William Ramsey Clark (born December 18, 1927) was Attorney General of the United States during the presidency of Lyndon Baines Johnson, 1967–1968.

President Johnson welcomes Atty General Ramsey Clark c 1967

Quotes

  • “Our overriding purpose, from the beginning right through to the present day, has been world domination — that is, to build and maintain the capacity to coerce everybody else on the planet: nonviolently, if possible; and violently, if necessary. But the purpose of our foreign policy of domination is not just to make the rest of the world jump through hoops; the purpose is to facilitate our exploitation of resources. And insofar as any people or states get in the way of our domination, they must be eliminated — or, at the very least, shown the error of their ways.”
  • “US Foreign Policy is the Greatest Crime Since WWII... American aggression had already created incalculable levels of misery for the world.... the poor of the planet [are] made poorer, dominated and exploited by the foreign policies of the U.S. and its rich allies... the U.S. invasion of Iraq was a war of aggression, an offense called ‘the supreme international crime’ in the Nuremberg Judgment.”
  • "Abu Ghraib is unbelievable in the innocent times of 1961. That we would torture people that way and on the instructions of the President of the United States and his highest legal advisers, torture is okay, they said. Go for it, fellas. If we can't renounce that and remove it from office, then the Constitution doesn't work anymore."
  • "The world is the most dangerous place it's ever been now because of what our country has done, and is doing, and we have to take it back."
  • "There can't be any more Fallujahs.

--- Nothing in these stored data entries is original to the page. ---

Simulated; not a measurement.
{"formula": "HfGeTe4", "space_group": "Cmc2_1", "property": "second-order optical susceptibility", "method": {"name": "r²SCAN perturbation theory to third order, for the electrons at low frequency with the ions held, on the structure from r²SCAN+rVV10", "program": "The DFT code, with our own scripts for the figures over directions", "known_error": "The error of these figures isn't known, since our tests against measurement counted no such run."}, "notes": ["The response has local fields but no excitons, and keeps r²SCAN's own gap, which is about 0.6 eV on its k-mesh, though a mesh can miss the band edges.", "The values leave out spin–orbit coupling.", "The remaining notes are on the crystal's structure and ground state.", "With spin–orbit coupling a gap in r²SCAN+rVV10 is usually too narrow, so it needn't be nearer the real one than the gap without."], "caution": "Some of these results are doubtful; see the notes after them.", "values": {"powder_d_pm_per_V": null, "largest_d_with_pump_and_harmonic_polarised_alike_pm_per_V": null}, "structure": {"cell": {"a": 3.996, "b": 16.154, "c": 11.028}, "sites": [["Hf", "4a", 0, 0.1531, 0], ["Ge", "4a", 0, 0.2716, 0.1893], ["Te", "4a", 0, 0.1208, 0.7276], ["Te", "4a", 0, 0.2231, 0.4237], ["Te", "4a", 0, 0.3982, 0.6869], ["Te", "4a", 0, 0.4805, 0.4696]], "relaxed_in": "r²SCAN+rVV10", "starting_structure": "a measured one from the Crystallography Open Database"}, "ground_state": {"method": "r²SCAN+rVV10", "program": "dft", "energy_above_hull_meV_per_atom": 0, "magnetic_order": "none"}, "notes_on_the_results": {"notes": ["This run failed a check, so its figures are only in these notes, as calculated, and aren't given as values. In r²SCAN+rVV10 the least direct gap is only 0.56 eV, under our limit of 0.7 eV, below which a response of third order depends strongly on the gap, and may not be converged.", "d = χ⁽²⁾/2 in pm/V, with x, y and z along a, b and c: d₃₃ = −753, d₃₂ = −213, d₃₁ = −196, and symmetry gives the rest.", "Kurtz and Perry's root mean square over orientations, as for a powder, is 426 pm/V. With the pump and its harmonic polarised alike, d reaches 753 pm/V, along c.", "The electrons' refractive index at low frequency is 3.792 for light polarised along a, 3.139 along b and 3.953 along c. Miller's ratio, the powder's d over the cube of the mean susceptibility of 12.3, is 0.229 pm/V. The run bounds its own numerical error at 0.37 pm/V in an entry of d.", "The remaining notes are on the crystal's structure and ground state.", "In r²SCAN+rVV10, a gap as narrow as this crystal's is often half the real one, or less."]}, "run_times": {"this_property": ["r²SCAN DFPT Raman tensors and χ⁽²⁾ with their ground state (12 atoms, 24 k-points, 192-point k-mesh for the density and further k-points of its own for the field's response): 42 min on 16 vCPUs (AMD EPYC)."]}}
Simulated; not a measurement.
{"formula": "MgHgTe2", "space_group": "Pmn2_1", "property": "band gap under pressure", "method": {"name": "r²SCAN+rVV10, from cells of slightly less and more volume with the shape and atoms relaxed, at 0 K", "program": "dft", "known_error": "In our tests of r²SCAN on nine mostly stiff crystals without moments, the gap's dE/d ln V was on average 1.0 eV from the measured one and its dE/dP 7 meV per GPa, though a soft crystal's error per GPa can be many times that."}, "notes": ["The slopes leave out spin–orbit coupling, which can change them.", "The remaining notes are on the crystal's structure and ground state.", "Without spin–orbit coupling, a narrow gap in r²SCAN+rVV10 of a compound of Sb, Te, Hg or Tl can be too wide as well as too narrow.", "With spin–orbit coupling a gap in r²SCAN+rVV10 is usually too narrow, so it needn't be nearer the real one than the gap without."], "values": {"gap_slope_with_pressure_meV_per_GPa": 76.5, "gap_slope_with_log_volume_eV": -3.1, "least_direct_gap_slope_with_log_volume_eV": -3.22, "hydrostatic_bulk_modulus_GPa": 40.6}, "structure": {"cell": {"a": 4.598, "b": 9.135, "c": 6.483}, "sites": [["Mg", "2a", 0, 0.1231, 0], ["Hg", "2a", 0, 0.6255, 0.0043], ["Te", "2a", 0, 0.3714, 0.2505], ["Te", "2a", 0, 0.8793, 0.2586]], "relaxed_in": "r²SCAN+rVV10", "starting_structure": "a calculated one from the Alexandria database"}, "ground_state": {"method": "r²SCAN+rVV10", "program": "dft", "energy_above_hull_meV_per_atom": 12, "band_gap_eV": 0.98, "band_gap_with_spin_orbit_eV": 0.8, "magnetic_order": "none"}, "notes_on_the_results": {"notes": ["With 2% less and more volume (steps of 0.02 in ln V), and the shape and atoms relaxed, the pressure changes by +0.85 and −0.77 GPa, which is a bulk modulus of 40.6 GPa. Each 1% of volume changes a by 0.31%, b by 0.35% and c by 0.33%.", "The r²SCAN+rVV10 gap changes by +63 meV when squeezed and by −61 meV when stretched, so dE/d ln V is −3.10 eV and dE/dP is 76.5 meV per GPa.", "The least direct gap changes by +65 meV when squeezed and by −64 meV when stretched, so its dE/d ln V is −3.22 eV and its dE/dP is 79.4 meV per GPa."]}, "run_times": {"this_property": ["r²SCAN+rVV10 relaxation in a fixed cell, 8 runs (8 atoms, 140 k-points): from 15 s (3 steps) to 24 s (5 steps) on 16 vCPUs (AMD EPYC), summing to 2.5 min.", "r²SCAN+rVV10 single point with band energies, 3 runs (8 atoms, bands at 36 k-points): from 18 s (36 k-points) to 23 s (90 k-points) on 4 vCPUs (AMD EPYC), summing to 63 s.", "Together these used 44 vCPU-minutes."]}}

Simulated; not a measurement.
{"formula": "Cs3Sr2SnBr9", "space_group": "P-3m1", "property": "electric field gradients and quadrupole couplings", "method": {"name": "r²SCAN+rVV10", "program": "dft", "known_error": "In our tests on 74 crystals, 83 quadrupole couplings of various elements lay typically 10% from the measured ones, and within 25% four times in five, though small ones can be far off."}, "notes": ["The gradients are for atoms at rest. Vzz is the tensor's principal value of largest size. A coupling is the size of eQVzz/h, for the isotope's tabulated quadrupole moment Q (Stone, IAEA, INDC(NDS)-0833, 2021). A site's number counts its element's sites in the structure's order.", "Spin–orbit coupling is left out, which can move the gradients at and beside Sn. In our tests it moved some heavy elements' by next to nothing, and Bi's in Bi₂Se₃ by over half.", "The remaining notes are on the crystal's structure and ground state.", "The gap of a halide in r²SCAN+rVV10 is typically 25 to 35% too narrow, by our tests.", "With spin–orbit coupling a gap in r²SCAN+rVV10 is usually too narrow, so it needn't be nearer the real one than the gap without."], "values": {"sites": {"Cs1": {"Vzz_1e21_V_per_m2": -0.064, "asymmetry": 0.0, "isotope": "133Cs", "quadrupole_coupling_size_MHz": 0.0053, "highest_NQR_line_MHz": 0.0011}, "Cs2": {"Vzz_1e21_V_per_m2": 0.049, "asymmetry": 0.0, "isotope": "133Cs", "quadrupole_coupling_size_MHz": 0.0041, "highest_NQR_line_MHz": 0.0009}, "Sr": {"Vzz_1e21_V_per_m2": -0.08, "asymmetry": 0.0, "isotope": "87Sr", "quadrupole_coupling_size_MHz": 0.592, "highest_NQR_line_MHz": 0.099}, "Sn": {"Vzz_1e21_V_per_m2": 0.125, "asymmetry": 0.0}, "Br1": {"Vzz_1e21_V_per_m2": 3.67, "asymmetry": 0.07, "Vzz_axis": "towards a neighbouring Sr", "isotope": "79Br", "quadrupole_coupling_size_MHz": 27.4, "highest_NQR_line_MHz": 13.7}, "Br2": {"Vzz_1e21_V_per_m2": 11.9, "asymmetry": 0.01, "Vzz_axis": "along its bonds to Sn and Sr", "isotope": "79Br", "quadrupole_coupling_size_MHz": 88.9, "highest_NQR_line_MHz": 44.4}}}, "structure": {"cell": {"a": 8.314, "c": 10.189}, "sites": [["Cs", "1a", 0, 0, 0], ["Cs", "2d", "1/3", "2/3", 0.338], ["Sr", "2d", "1/3", "2/3", 0.832], ["Sn", "1b", 0, 0, 0.5], ["Br", "3e", 0.5, 0, 0], ["Br", "6i", 0.1654, 0.8346, 0.6641]], "relaxed_in": "r²SCAN+rVV10", "starting_structure": "a calculated one from the Alexandria database"}, "ground_state": {"method": "r²SCAN+rVV10", "program": "dft", "energy_above_hull_meV_per_atom": 45, "magnetic_order": "none"}, "notes_on_the_results": {"notes": ["By Löwdin's projections, Br1's p orbital along the axis of Vzz holds 1.79 electrons, and the two across it 1.84 each on average; Br2's p orbital along the axis of Vzz holds 1.72 electrons, and the two across it 1.86 each on average. These counts move charge from anions to cations, so they compare only between sites with like neighbours, and to about 0.03 electron. In our tests an imbalance of under 0.2 electron followed the gradient poorly."]}, "run_times": {"this_property": ["r²SCAN+rVV10 single point with electric field gradients (15 atoms, 100 k-points): 15 s on 16 vCPUs (Intel Xeon).", "r²SCAN+rVV10 single point (15 atoms, 100 k-points): 15 s on 16 vCPUs (Intel Xeon).", "Together these used 8.0 vCPU-minutes."]}}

Fallujah is the 21st century equivalent of Guernica. We just went in and destroyed that city, drove the people out, killed them, thousands. We don't know how many."
  • He (Saddam) had this huge war going on, and you have to act firmly when you have an assassination attempt.
    • BBC interview, 28 November 2005, about the torture and murder of 148 men and boys near the mainly Shi'ite town of Dujail, Iraq in 1982.
  • A right is not what someone gives you; it's what no one can take from you.